Impact of upper ocean processes and air-sea fluxes on seasonal SST biases over the tropical Indian Ocean in the NCEP Climate Forecasting System

The present study aims to examine the role of air-sea interactions and upper ocean processes in determining the tropical Indian Ocean (TIO) seasonal sea surface temperature (SST) bias in Climate Forecast System version 1 (CFSv1) and version 2 (CFSv2) free runs. CFSv1 displayed dipole like east-west SST bias over the equatorial Indian Ocean from boreal summer to winter and is consistent with errors (bias) in surface winds and upper ocean advection. Large zonal gradients in sea level pressure (SLP) bias and the associated surface wind biases are primarily responsible for the upper ocean current bias. However, over the southern Indian Ocean and parts of Arabian Sea, strong bias in heat flux and mixed layer depth (MLD) have mainly contributed for the SST biases in CFSv1. Equatorial current system is better represented in CFSv2 compared to CFSv1. Improvement in the representation of land-surface processes appears to be contributing towards improving atmospheric circulation and SLP gradients in CFSv2, which may be responsible for the improved ocean circulation. Importantly, east-west dipole like SST bias prevalent in CFSv1 is absent in CFSv2. However, there is a prominent systematic basin-wide TIO cold SST bias in CFSv2. Large biases in surface heat flux (net negative bias) and MLD (deeper) are mainly responsible for SST biases in CFSv2. Negative net heat flux bias in CFSv2 is primarily due to specific humidity bias-induced excess latent heat flux (LHF).
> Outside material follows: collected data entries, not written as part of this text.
Relaxed structures: Ta2Si

Films of Ta2Si with (101) faces were cut to different thicknesses. Each has the bulk's composition, and bare surfaces. The in-plane lattice was held at the bulk's, and all atoms relaxed.

The (101) surface of Ta2Si (I4/mcm), 3.9 Å film, relaxed in PBEsol (VASP):
6
Lattice="5.0202 0 0 -1.2638 4.8585 0 0 0 15.6254" pbc="T T F"
Si -0.549 4.379 6.627
Ta 1.989 3.601 6.71
Ta 4.381 1.701 7.377
Ta 1.903 1.203 8.249
Ta 3.031 4.162 8.915
Si 0.549 3.383 8.998

The (101) surface of Ta2Si (I4/mcm), 5.8 Å film, relaxed in PBEsol (VASP):
9
Lattice="5.0202 0 0 -1.2638 4.8585 0 0 0 17.5728" pbc="T T F"
Ta 2.002 3.554 6.711
Si -0.567 4.36 6.692
Ta 4.359 1.754 7.277
Ta 1.934 1.154 8.427
Si 0.625 3.384 8.786
Ta 3.158 4.089 9.146
Ta 4.392 1.729 10.295
Si 1.87 2.476 10.881
Ta 0.443 4.759 10.862

The (101) surface of Ta2Si (I4/mcm), 7.8 Å film, relaxed in PBEsol (VASP):
12
Lattice="5.0202 0 0 -1.2638 4.8585 0 0 0 19.5203" pbc="T T F"
Ta 1.983 3.623 6.73
Si -0.582 4.373 6.65
Ta 4.367 1.761 7.249
Ta 1.937 1.124 8.395
Si 0.597 3.386 8.827
Ta 3.135 4.089 9.095
Ta 4.412 1.719 10.425
Si 1.931 2.422 10.693
Ta 0.59 4.685 11.126
Ta 3.181 4.048 12.271
Ta 0.545 2.186 12.79
Si 3.11 1.435 12.87

The (101) surface of Ta2Si (I4/mcm), 9.7 Å film, relaxed in PBEsol (VASP):
15
Lattice="5.0202 0 0 -1.2638 4.8585 0 0 0 21.4677" pbc="T T F"
Ta 1.995 3.636 6.729
Si -0.571 4.368 6.65
Ta 4.375 1.751 7.25
Ta 1.959 1.117 8.4
Si 0.603 3.373 8.804
Ta 3.146 4.069 9.103
Ta 4.398 1.71 10.396
Si 1.891 2.41 10.734
Ta 0.583 4.66 11.072
Ta 3.181 4.042 12.364
Si 3.148 1.406 12.664
Ta 0.623 2.15 13.068
Ta 0.629 4.647 14.218
Ta 3.052 2.819 14.739
Si 4.406 0.52 14.817
Relaxed structures from a DFT study of EtNH2 adsorbed on amorphous HfO2 with 6.7 OH per nm²

They can include metastable forms and reference structures, such as a clean host or a free molecule. Learned potentials proposed many of the starting structures, and made any amorphous part.

A slab (C2H21Hf28NO63), relaxed in r2SCAN+rVV10 with the first 49 atoms held:
115
Lattice="11.0452 0 0 -0.3012 10.8186 0 0 0 34" pbc="T T F"
H 3.936 6.808 5
O 4.146 7.473 5.655
H 0.503 1.544 6.021
H 2.618 3.776 6.006
O 1.034 0.885 6.479
O 1.971 3.436 6.627
H 6.892 8.544 6.691
O 1.544 9.102 6.869
O 9.528 8.735 7.066
Hf 3.057 7.979 7.209
H 4.377 10.627 7.22
O 2.018 6.307 7.3
O 4.565 9.685 7.311
O 6.901 8.257 7.61
Hf -0.088 9.996 7.559
O 10.165 4.413 7.75
Hf 2.333 1.742 7.914
O 4.261 1.958 7.916
Hf 1.026 4.792 7.981
H 6.879 6.044 7.958
O 9.872 0.572 8.287
O 6.962 5.309 8.578
O 7.571 2.533 8.751
Hf 8.725 8.243 8.782
O 1.72 0.124 8.932
Hf 5.617 9.168 9.042
O 1.548 3.061 9.13
Hf 8.717 4.309 9.109
O 3.958 7.954 9.117
Hf 5.618 2.347 9.356
O 9.403 6.454 9.389
O 10.53 9.066 9.431
O 5.564 0.263 9.567
Hf 8.797 1.012 9.78
O 7.66 9.826 9.836
O 0.983 5.385 9.872
O 5.046 4.194 9.951
O 6.887 7.56 9.973
O 9.74 2.813 10.215
Hf 6.206 5.764 10.69
O 1.466 8.172 10.661
Hf 0.733 10.249 10.7
Hf -0.152 6.857 10.828
Hf 0.517 3.438 10.92
O 7.726 4.499 10.956
O 4.279 2.079 11.061
O 6.846 1.814 11.203
Hf 3.387 7.977 11.179
O 5.192 9.052 11.168
O 9.966 0.16 11.248
O 0.987 1.479 11.338
O 4.176 6.114 11.331
O 2.789 10.163 11.544
Hf 5.187 0.301 11.64
O 10.291 5.04 11.59
Hf 4.031 3.996 11.772
O 9.4 8.092 11.798
Hf 7.374 8.721 11.765
O 2.088 3.888 12.156
O 6.738 6.894 12.477
O 6.683 10.467 12.543
Hf 7.481 3.12 12.605
O 5.782 4.26 12.603
O 0.443 9.895 12.722
O 0.389 6.865 12.92
Hf 10.779 1.055 12.972
O 8.854 1.714 13.237
O -0.077 3.153 13.205
O 3.012 8.105 13.248
O 4.391 0.164 13.506
Hf 10.223 5.148 13.574
Hf 10.148 8.585 13.747
Hf 2.235 10.071 13.742
O 8.289 4.672 13.829
H 5.813 4.85 13.92
O 7.949 8.763 13.865
O 3.2 5.217 14.014
O 1.556 1.23 14.069
O 6.532 1.894 14.093
Hf 1.857 3.314 14.141
Hf 7.949 0.156 14.242
O 3.896 2.874 14.246
Hf 7.417 6.693 14.379
Hf 1.919 6.802 14.377
O 9.658 10.508 14.384
O 9.456 6.824 14.625
O 0.738 5.03 14.822
O 5.894 5.281 14.85
O 0.984 8.612 14.865
Hf 4.897 1.313 15.051
H 10.221 2.484 15.527
O 6.094 10.614 15.647
O 3.076 10.673 15.695
Hf 4.18 4.668 15.773
H 5.96 9.67 15.853
H 7.883 2.342 15.973
O 6.604 7.633 15.952
N 8.488 1.541 16.157
O 2.347 3.572 16.239
O 2.945 6.436 16.178
C 9.853 2.015 16.443
H 2.455 10.721 16.425
H 6.019 7.119 16.528
H 10.48 1.14 16.623
O 5.038 2.778 16.606
H 1.684 4.187 16.574
H 8.099 1.085 16.978
H 3.152 6.889 16.998
H 9.356 3.91 17.363
O 4.891 5.491 17.494
H 4.982 2.731 17.562
C 9.921 3.003 17.593
H -0.091 3.29 17.793
H 5.665 5.128 17.929
H 9.514 2.569 18.51

A slab (C2H21Hf28NO63), relaxed in r2SCAN+rVV10 with the first 49 atoms held:
115
Lattice="11.0452 0 0 -0.3012 10.8186 0 0 0 34" pbc="T T F"
H 3.936 6.808 5
O 4.146 7.473 5.655
H 0.503 1.544 6.021
H 2.618 3.776 6.006
O 1.034 0.885 6.479
O 1.971 3.436 6.627
H 6.892 8.544 6.691
O 1.544 9.102 6.869
O 9.528 8.735 7.066
Hf 3.057 7.979 7.209
H 4.377 10.627 7.22
O 2.018 6.307 7.3
O 4.565 9.685 7.311
O 6.901 8.257 7.61
Hf -0.088 9.996 7.559
O 10.165 4.413 7.75
Hf 2.333 1.742 7.914
O 4.261 1.958 7.916
Hf 1.026 4.792 7.981
H 6.879 6.044 7.958
O 9.872 0.572 8.287
O 6.962 5.309 8.578
O 7.571 2.533 8.751
Hf 8.725 8.243 8.782
O 1.72 0.124 8.932
Hf 5.617 9.168 9.042
O 1.548 3.061 9.13
Hf 8.717 4.309 9.109
O 3.958 7.954 9.117
Hf 5.618 2.347 9.356
O 9.403 6.454 9.389
O 10.53 9.066 9.431
O 5.564 0.263 9.567
Hf 8.797 1.012 9.78
O 7.66 9.826 9.836
O 0.983 5.385 9.872
O 5.046 4.194 9.951
O 6.887 7.56 9.973
O 9.74 2.813 10.215
Hf 6.206 5.764 10.69
O 1.466 8.172 10.661
Hf 0.733 10.249 10.7
Hf -0.152 6.857 10.828
Hf 0.517 3.438 10.92
O 7.726 4.499 10.956
O 4.279 2.079 11.061
O 6.846 1.814 11.203
Hf 3.387 7.977 11.179
O 5.192 9.052 11.168
O 9.976 0.157 11.24
O 0.991 1.483 11.34
O 4.175 6.114 11.331
O 2.791 10.165 11.546
Hf 5.186 0.301 11.641
O 10.292 5.038 11.594
Hf 4.03 3.996 11.774
O 9.401 8.093 11.797
Hf 7.373 8.72 11.768
O 2.085 3.889 12.158
O 6.741 6.892 12.478
O 6.684 10.468 12.545
Hf 7.481 3.122 12.596
O 5.783 4.264 12.601
O 0.447 9.896 12.723
O 0.39 6.866 12.92
Hf 10.781 1.056 12.967
O 8.855 1.711 13.208
O -0.079 3.15 13.223
O 3.013 8.107 13.248
O 4.397 0.165 13.51
Hf 10.225 5.146 13.578
Hf 10.149 8.585 13.746
Hf 2.238 10.074 13.744
O 8.293 4.66 13.841
H 5.813 4.852 13.92
O 7.949 8.762 13.866
O 3.199 5.218 14.014
O 1.558 1.229 14.072
O 6.54 1.899 14.092
Hf 1.856 3.317 14.144
Hf 7.95 0.166 14.241
O 3.899 2.876 14.242
Hf 7.418 6.694 14.383
Hf 1.92 6.805 14.377
O 9.657 10.51 14.377
O 9.457 6.823 14.624
O 0.741 5.035 14.825
O 5.894 5.282 14.85
O 0.985 8.614 14.865
Hf 4.905 1.32 15.052
H 8.331 2.569 15.63
O 6.113 10.632 15.66
O 3.083 10.679 15.697
Hf 4.181 4.67 15.774
H 10.622 1.734 15.86
H 5.98 9.69 15.875
O 6.607 7.632 15.956
N 8.543 1.67 16.062
O 2.351 3.566 16.241
O 2.949 6.439 16.177
H 2.463 10.728 16.428
H 6.023 7.119 16.533
O 5.031 2.776 16.614
H 1.68 4.164 16.593
C 9.887 1.722 16.668
H 7.845 1.552 16.793
H 9.975 3.854 17.034
H 3.154 6.891 16.998
H 10.049 0.781 17.198
O 4.891 5.49 17.494
H 4.923 2.723 17.566
C 10.088 2.916 17.585
H 5.662 5.119 17.927
H 0.045 2.901 18.019
H 9.366 2.915 18.405

A slab (C2H21Hf28NO63), relaxed in r2SCAN+rVV10 with the first 49 atoms held:
115
Lattice="11.0452 0 0 -0.3012 10.8186 0 0 0 34" pbc="T T F"
H 3.936 6.808 5
O 4.146 7.473 5.655
H 0.503 1.544 6.021
H 2.618 3.776 6.006
O 1.034 0.885 6.479
O 1.971 3.436 6.627
H 6.892 8.544 6.691
O 1.544 9.102 6.869
O 9.528 8.735 7.066
Hf 3.057 7.979 7.209
H 4.377 10.627 7.22
O 2.018 6.307 7.3
O 4.565 9.685 7.311
O 6.901 8.257 7.61
Hf -0.088 9.996 7.559
O 10.165 4.413 7.75
Hf 2.333 1.742 7.914
O 4.261 1.958 7.916
Hf 1.026 4.792 7.981
H 6.879 6.044 7.958
O 9.872 0.572 8.287
O 6.962 5.309 8.578
O 7.571 2.533 8.751
Hf 8.725 8.243 8.782
O 1.72 0.124 8.932
Hf 5.617 9.168 9.042
O 1.548 3.061 9.13
Hf 8.717 4.309 9.109
O 3.958 7.954 9.117
Hf 5.618 2.347 9.356
O 9.403 6.454 9.389
O 10.53 9.066 9.431
O 5.564 0.263 9.567
Hf 8.797 1.012 9.78
O 7.66 9.826 9.836
O 0.983 5.385 9.872
O 5.046 4.194 9.951
O 6.887 7.56 9.973
O 9.74 2.813 10.215
Hf 6.206 5.764 10.69
O 1.466 8.172 10.661
Hf 0.733 10.249 10.7
Hf -0.152 6.857 10.828
Hf 0.517 3.438 10.92
O 7.726 4.499 10.956
O 4.279 2.079 11.061
O 6.846 1.814 11.203
Hf 3.387 7.977 11.179
O 5.192 9.052 11.168
O 9.966 0.16 11.247
O 0.988 1.478 11.337
O 4.176 6.114 11.331
O 2.79 10.163 11.544
Hf 5.186 0.301 11.641
O 10.29 5.041 11.59
Hf 4.031 3.996 11.771
O 9.398 8.092 11.795
Hf 7.372 8.722 11.767
O 2.088 3.887 12.156
O 6.736 6.894 12.477
O 6.682 10.468 12.548
Hf 7.479 3.119 12.607
O 5.781 4.258 12.605
O 0.445 9.895 12.72
O 0.387 6.866 12.92
Hf 10.778 1.056 12.968
O 8.853 1.715 13.243
O -0.078 3.153 13.2
O 3.009 8.106 13.249
O 4.39 0.165 13.508
Hf 10.22 5.147 13.574
Hf 10.147 8.581 13.742
Hf 2.233 10.072 13.742
O 8.285 4.674 13.825
H 5.81 4.848 13.924
O 7.948 8.761 13.865
O 3.198 5.217 14.016
O 1.55 1.23 14.071
O 6.535 1.895 14.102
Hf 1.854 3.316 14.141
Hf 7.949 0.155 14.246
O 3.893 2.874 14.25
Hf 7.415 6.692 14.38
Hf 1.916 6.802 14.378
O 9.657 10.505 14.372
O 9.454 6.823 14.623
O 0.738 5.03 14.818
O 5.891 5.28 14.853
O 0.98 8.614 14.865
Hf 4.895 1.313 15.055
H 10.263 2.417 15.51
O 6.095 10.617 15.651
O 3.07 10.677 15.697
Hf 4.176 4.667 15.776
O 6.599 7.636 15.95
H 5.964 9.673 15.861
H 7.854 2.305 15.967
N 8.499 1.544 16.18
O 2.344 3.564 16.24
O 2.941 6.436 16.179
H 2.443 10.726 16.422
H 10.858 0.206 16.524
C 9.838 2.103 16.468
H 6.015 7.122 16.527
O 5.035 2.778 16.61
H 1.676 4.162 16.596
H 8.129 1.092 17.012
H 3.146 6.889 17.001
C 10.739 1.093 17.146
H 9.749 3.007 17.083
H 0.678 1.536 17.313
O 4.884 5.49 17.496
H 4.977 2.73 17.566
H 5.658 5.129 17.933
H 10.331 0.797 18.117

A slab (C2H21Hf28NO63), relaxed in r2SCAN+rVV10 with the first 49 atoms held:
115
Lattice="11.0452 0 0 -0.3012 10.8186 0 0 0 34" pbc="T T F"
H 3.936 6.808 5
O 4.146 7.473 5.655
H 0.503 1.544 6.021
H 2.618 3.776 6.006
O 1.034 0.885 6.479
O 1.971 3.436 6.627
H 6.892 8.544 6.691
O 1.544 9.102 6.869
O 9.528 8.735 7.066
Hf 3.057 7.979 7.209
H 4.377 10.627 7.22
O 2.018 6.307 7.3
O 4.565 9.685 7.311
O 6.901 8.257 7.61
Hf -0.088 9.996 7.559
O 10.165 4.413 7.75
Hf 2.333 1.742 7.914
O 4.261 1.958 7.916
Hf 1.026 4.792 7.981
H 6.879 6.044 7.958
O 9.872 0.572 8.287
O 6.962 5.309 8.578
O 7.571 2.533 8.751
Hf 8.725 8.243 8.782
O 1.72 0.124 8.932
Hf 5.617 9.168 9.042
O 1.548 3.061 9.13
Hf 8.717 4.309 9.109
O 3.958 7.954 9.117
Hf 5.618 2.347 9.356
O 9.403 6.454 9.389
O 10.53 9.066 9.431
O 5.564 0.263 9.567
Hf 8.797 1.012 9.78
O 7.66 9.826 9.836
O 0.983 5.385 9.872
O 5.046 4.194 9.951
O 6.887 7.56 9.973
O 9.74 2.813 10.215
Hf 6.206 5.764 10.69
O 1.466 8.172 10.661
Hf 0.733 10.249 10.7
Hf -0.152 6.857 10.828
Hf 0.517 3.438 10.92
O 7.726 4.499 10.956
O 4.279 2.079 11.061
O 6.846 1.814 11.203
Hf 3.387 7.977 11.179
O 5.192 9.052 11.168
O 9.967 0.161 11.248
O 0.989 1.48 11.34
O 4.175 6.113 11.334
O 2.787 10.164 11.545
Hf 5.19 0.301 11.643
O 10.289 5.039 11.588
Hf 4.031 3.993 11.769
O 9.401 8.093 11.798
Hf 7.375 8.719 11.764
O 2.088 3.896 12.159
O 6.739 6.893 12.476
O 6.688 10.466 12.538
Hf 7.472 3.118 12.611
O 5.775 4.262 12.616
O 0.443 9.893 12.722
O 0.389 6.861 12.915
Hf 10.778 1.056 12.972
O 8.854 1.718 13.24
O -0.077 3.153 13.201
O 3.013 8.103 13.245
O 4.396 0.151 13.509
Hf 10.219 5.145 13.571
Hf 10.149 8.586 13.748
Hf 2.235 10.072 13.741
O 8.282 4.676 13.831
H 5.788 4.88 13.938
O 7.947 8.759 13.866
O 3.196 5.207 14.043
O 1.552 1.225 14.072
O 6.527 1.879 14.079
Hf 1.854 3.314 14.144
Hf 7.946 0.156 14.24
O 3.883 2.858 14.257
Hf 7.425 6.691 14.377
Hf 1.918 6.796 14.361
O 9.656 10.507 14.384
O 9.461 6.823 14.619
O 0.732 5.031 14.822
O 5.874 5.315 14.865
O 0.984 8.604 14.865
Hf 4.896 1.308 15.06
H 10.109 2.598 15.494
O 6.095 10.607 15.647
O 3.07 10.674 15.698
Hf 4.18 4.652 15.802
H 5.967 9.664 15.858
H 7.809 2.289 16.03
O 6.657 7.637 15.979
N 8.472 1.526 16.168
O 2.335 3.571 16.241
O 2.96 6.469 16.176
C 9.811 2.09 16.415
H 2.433 10.773 16.41
H 10.503 1.259 16.557
O 5.063 2.774 16.572
H 1.666 4.179 16.577
H 6.138 7.08 16.571
H 8.149 1.027 16.993
H 2.987 7.002 16.972
H 9.193 3.917 17.397
H 5.33 2.958 17.476
C 9.846 3.061 17.581
O 4.909 5.203 17.599
H 10.859 3.435 17.741
H 4.663 5.888 18.219
H 9.522 2.577 18.506

A slab (C2H21Hf28NO63), relaxed in r2SCAN+rVV10 with the first 49 atoms held:
115
Lattice="11.0452 0 0 -0.3012 10.8186 0 0 0 34" pbc="T T F"
H 3.936 6.808 5
O 4.146 7.473 5.655
H 0.503 1.544 6.021
H 2.618 3.776 6.006
O 1.034 0.885 6.479
O 1.971 3.436 6.627
H 6.892 8.544 6.691
O 1.544 9.102 6.869
O 9.528 8.735 7.066
Hf 3.057 7.979 7.209
H 4.377 10.627 7.22
O 2.018 6.307 7.3
O 4.565 9.685 7.311
O 6.901 8.257 7.61
Hf -0.088 9.996 7.559
O 10.165 4.413 7.75
Hf 2.333 1.742 7.914
O 4.261 1.958 7.916
Hf 1.026 4.792 7.981
H 6.879 6.044 7.958
O 9.872 0.572 8.287
O 6.962 5.309 8.578
O 7.571 2.533 8.751
Hf 8.725 8.243 8.782
O 1.72 0.124 8.932
Hf 5.617 9.168 9.042
O 1.548 3.061 9.13
Hf 8.717 4.309 9.109
O 3.958 7.954 9.117
Hf 5.618 2.347 9.356
O 9.403 6.454 9.389
O 10.53 9.066 9.431
O 5.564 0.263 9.567
Hf 8.797 1.012 9.78
O 7.66 9.826 9.836
O 0.983 5.385 9.872
O 5.046 4.194 9.951
O 6.887 7.56 9.973
O 9.74 2.813 10.215
Hf 6.206 5.764 10.69
O 1.466 8.172 10.661
Hf 0.733 10.249 10.7
Hf -0.152 6.857 10.828
Hf 0.517 3.438 10.92
O 7.726 4.499 10.956
O 4.279 2.079 11.061
O 6.846 1.814 11.203
Hf 3.387 7.977 11.179
O 5.192 9.052 11.168
O 9.974 0.161 11.249
O 0.991 1.483 11.341
O 4.176 6.115 11.334
Hf 5.15 0.297 11.636
O 10.293 5.04 11.599
O 2.799 10.182 11.55
Hf 7.384 8.697 11.746
Hf 4.033 3.989 11.792
O 9.41 8.097 11.799
O 2.082 3.906 12.152
O 6.747 6.888 12.468
O 6.694 10.46 12.492
Hf 7.493 3.131 12.588
O 5.797 4.27 12.599
O 0.458 9.909 12.73
O 0.398 6.87 12.919
Hf 10.792 1.06 12.981
O 8.863 1.721 13.227
O -0.072 3.153 13.222
O 3.02 8.12 13.245
O 4.447 0.149 13.532
Hf 10.24 5.156 13.585
O 8.298 4.682 13.841
Hf 10.168 8.604 13.756
O 7.938 8.766 13.849
Hf 2.261 10.1 13.762
H 5.803 4.907 13.888
O 3.208 5.223 14.013
Hf 7.911 0.144 14.143
O 1.564 1.228 14.073
O 6.582 1.892 14.091
O 3.895 2.856 14.149
Hf 1.865 3.324 14.138
Hf 7.441 6.719 14.386
Hf 1.934 6.812 14.373
O 9.627 10.524 14.385
O 9.479 6.84 14.622
O 0.756 5.034 14.829
O 5.884 5.347 14.815
O 0.996 8.632 14.861
Hf 4.925 1.391 15.071
H 9.435 2.33 15.579
O 3.117 10.742 15.709
O 6.229 10.742 15.702
H 7.747 4.047 15.844
Hf 4.205 4.711 15.787
O 6.728 7.587 16.032
H 6.111 9.833 16.026
O 2.431 3.529 16.215
O 2.961 6.487 16.163
O 5.179 2.908 16.512
H 2.513 10.812 16.453
H 6.128 7.094 16.613
C 9.386 2.177 16.661
H 1.758 4.05 16.669
H 6.116 3.126 16.797
H 8.643 1.402 16.875
N 7.7 3.933 16.857
H 10.361 1.812 16.989
H 3.142 6.928 16.996
H 9.793 4.226 17.161
H 7.484 4.856 17.225
C 9.009 3.477 17.345
O 4.904 5.568 17.489
H 5.362 5.011 18.123
H 8.945 3.334 18.426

Deepening of MLD is mainly due to strong convective mixing, a resultant of anomalous LHF release, which in turn leads to negative SST bias. Models comparison reveals that although representation of SST in CFSv2 is better than in CFSv1, it is essential to improve further the equatorial ocean dynamics and off-equatorial thermodynamics in the form of moist processes and radiative parameterization in order to reduce SST bias in CFSv2.